**PROVIDED PASSAGE**
◇ ◇ ◇ ◇ ◇

Tuesday, June 30, 2009

Turkey Chronicles - Chapter One

Now you all know I live on a farm. But I don't know if you know that I live on a TURKEY farm. In addition to raising beef cattle, we raise turkeys for Cargill, the largest privately held corporation in the world (I'm just full of information, aren't I?). The turkeys live their lives on our farm from just a few hours after they hatch until they make that final drive to the processing plant. When they arrive at Griffith Farms they are between 12 to 24 hours old. And they arrive in plastic crates in a climate controlled truck. The truck shows up at our farm at all different hours of the day and night. This particular flock of turkeys arrived about 9:30 p.m. We've gotten turkeys on Christmas Eve, New Year's Day, hot days, cold days, rainy days, you name it. For what it's worth, the night we got these baby turkeys it had been nearly 100 degrees during the day and was still nearly 90 degrees at 9:30 p.m. when the birds arrived. But, the baby turkeys have to be kept at about 92 degrees the first few weeks of their lives so we have propane "stoves" burning in the turkey barn to keep the chicks warm. Believe it or not, it was cooler outside than inside. Yeah, I know, why would anybody wanna be a turkey farmer :)?????

A tremendous amount of work goes into getting the barn ready for baby turkeys. We have one brooder barn, where the baby chicks will live until they are 6 or 7 weeks old. Then we have three growout barns where the birds will live out the rest of their lives, but that's another chapter in the Turkey Chronicles. First the barn is cleaned and fresh litter (wood shavings) are spread evenly all over the floor. Pens are set up using brooder guard. Then feed and water have to be put out. This is what the empty barn looks like, ready to receive baby turkeys.

And this is the empty, clean-smelling pen.

These are the crates that hold 100 baby turkeys each. I counted. Not really.

◇ ◇ ◇ ◇ ◇

**WORK TO BE COMPLETED**
According to the post about raising turkeys, how many baby turkeys does each crate hold?

**PROVIDED MATERIAL**
◇ ◇ ◇ ◇ ◇

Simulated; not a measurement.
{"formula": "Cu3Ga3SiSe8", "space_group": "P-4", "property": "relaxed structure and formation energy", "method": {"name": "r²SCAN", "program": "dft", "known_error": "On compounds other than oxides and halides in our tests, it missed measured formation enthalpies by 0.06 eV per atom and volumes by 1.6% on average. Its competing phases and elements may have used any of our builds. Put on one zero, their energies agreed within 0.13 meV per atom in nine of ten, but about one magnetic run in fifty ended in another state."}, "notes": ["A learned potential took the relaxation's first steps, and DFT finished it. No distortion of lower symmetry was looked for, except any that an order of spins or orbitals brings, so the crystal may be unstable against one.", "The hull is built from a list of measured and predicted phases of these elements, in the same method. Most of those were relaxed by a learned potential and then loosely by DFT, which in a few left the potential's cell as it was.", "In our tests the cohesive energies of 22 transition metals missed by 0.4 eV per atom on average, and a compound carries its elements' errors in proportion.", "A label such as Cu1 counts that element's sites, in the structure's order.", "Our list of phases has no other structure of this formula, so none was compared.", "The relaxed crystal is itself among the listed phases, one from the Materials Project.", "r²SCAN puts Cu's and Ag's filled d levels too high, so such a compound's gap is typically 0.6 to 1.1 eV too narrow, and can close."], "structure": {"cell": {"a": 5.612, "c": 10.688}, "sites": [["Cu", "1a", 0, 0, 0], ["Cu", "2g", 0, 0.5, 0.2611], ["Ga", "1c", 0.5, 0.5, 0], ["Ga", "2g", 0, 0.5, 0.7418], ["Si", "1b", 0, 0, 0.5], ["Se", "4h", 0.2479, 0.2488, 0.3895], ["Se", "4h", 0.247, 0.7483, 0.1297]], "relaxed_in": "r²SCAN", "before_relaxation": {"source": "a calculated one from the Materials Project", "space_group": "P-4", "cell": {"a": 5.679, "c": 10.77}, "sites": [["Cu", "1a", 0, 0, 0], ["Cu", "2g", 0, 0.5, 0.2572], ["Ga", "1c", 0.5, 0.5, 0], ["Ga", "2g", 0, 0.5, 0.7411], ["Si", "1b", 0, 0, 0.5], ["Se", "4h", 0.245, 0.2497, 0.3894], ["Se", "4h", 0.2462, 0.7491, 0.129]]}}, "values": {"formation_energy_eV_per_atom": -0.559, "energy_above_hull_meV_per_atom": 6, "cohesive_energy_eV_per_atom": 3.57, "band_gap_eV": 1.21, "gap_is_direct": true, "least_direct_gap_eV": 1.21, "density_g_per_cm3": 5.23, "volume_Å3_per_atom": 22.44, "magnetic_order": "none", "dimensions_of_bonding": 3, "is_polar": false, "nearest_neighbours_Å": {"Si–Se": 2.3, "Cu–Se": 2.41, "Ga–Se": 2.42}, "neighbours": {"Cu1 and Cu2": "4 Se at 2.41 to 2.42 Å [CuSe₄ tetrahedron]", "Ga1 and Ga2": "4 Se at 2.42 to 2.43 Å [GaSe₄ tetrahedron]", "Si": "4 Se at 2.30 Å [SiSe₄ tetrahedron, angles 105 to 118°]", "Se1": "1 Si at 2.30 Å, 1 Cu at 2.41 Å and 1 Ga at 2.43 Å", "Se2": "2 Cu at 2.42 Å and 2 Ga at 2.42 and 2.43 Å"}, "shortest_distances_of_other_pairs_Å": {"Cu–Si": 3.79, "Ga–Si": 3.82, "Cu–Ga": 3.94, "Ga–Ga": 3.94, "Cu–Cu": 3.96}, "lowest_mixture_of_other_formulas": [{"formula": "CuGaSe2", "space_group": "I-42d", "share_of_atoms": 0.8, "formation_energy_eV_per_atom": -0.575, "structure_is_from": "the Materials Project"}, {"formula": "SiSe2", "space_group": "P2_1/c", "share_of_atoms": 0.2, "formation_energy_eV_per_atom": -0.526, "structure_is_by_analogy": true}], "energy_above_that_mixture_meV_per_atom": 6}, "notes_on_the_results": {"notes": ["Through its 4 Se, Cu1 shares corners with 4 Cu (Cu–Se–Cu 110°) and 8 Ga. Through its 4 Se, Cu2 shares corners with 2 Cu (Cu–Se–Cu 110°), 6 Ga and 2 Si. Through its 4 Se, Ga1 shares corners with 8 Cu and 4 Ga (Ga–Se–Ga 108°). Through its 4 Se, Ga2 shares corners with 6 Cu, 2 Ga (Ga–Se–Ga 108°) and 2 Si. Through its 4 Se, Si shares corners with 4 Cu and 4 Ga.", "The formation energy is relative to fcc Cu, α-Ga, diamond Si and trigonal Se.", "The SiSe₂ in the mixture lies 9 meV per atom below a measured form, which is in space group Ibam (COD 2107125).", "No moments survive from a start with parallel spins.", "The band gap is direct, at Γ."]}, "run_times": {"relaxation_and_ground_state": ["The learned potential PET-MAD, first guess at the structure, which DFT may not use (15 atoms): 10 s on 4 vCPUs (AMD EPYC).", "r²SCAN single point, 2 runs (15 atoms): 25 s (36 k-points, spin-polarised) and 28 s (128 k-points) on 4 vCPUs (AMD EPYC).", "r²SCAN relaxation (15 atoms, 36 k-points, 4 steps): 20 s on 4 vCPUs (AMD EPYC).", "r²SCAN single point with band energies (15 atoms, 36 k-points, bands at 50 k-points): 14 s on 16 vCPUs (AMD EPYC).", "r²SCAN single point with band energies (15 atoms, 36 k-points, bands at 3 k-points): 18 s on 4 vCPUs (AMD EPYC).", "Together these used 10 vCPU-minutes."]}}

◇ ◇ ◇ ◇ ◇

**EXPECTED ANSWER**
100 baby turkeys.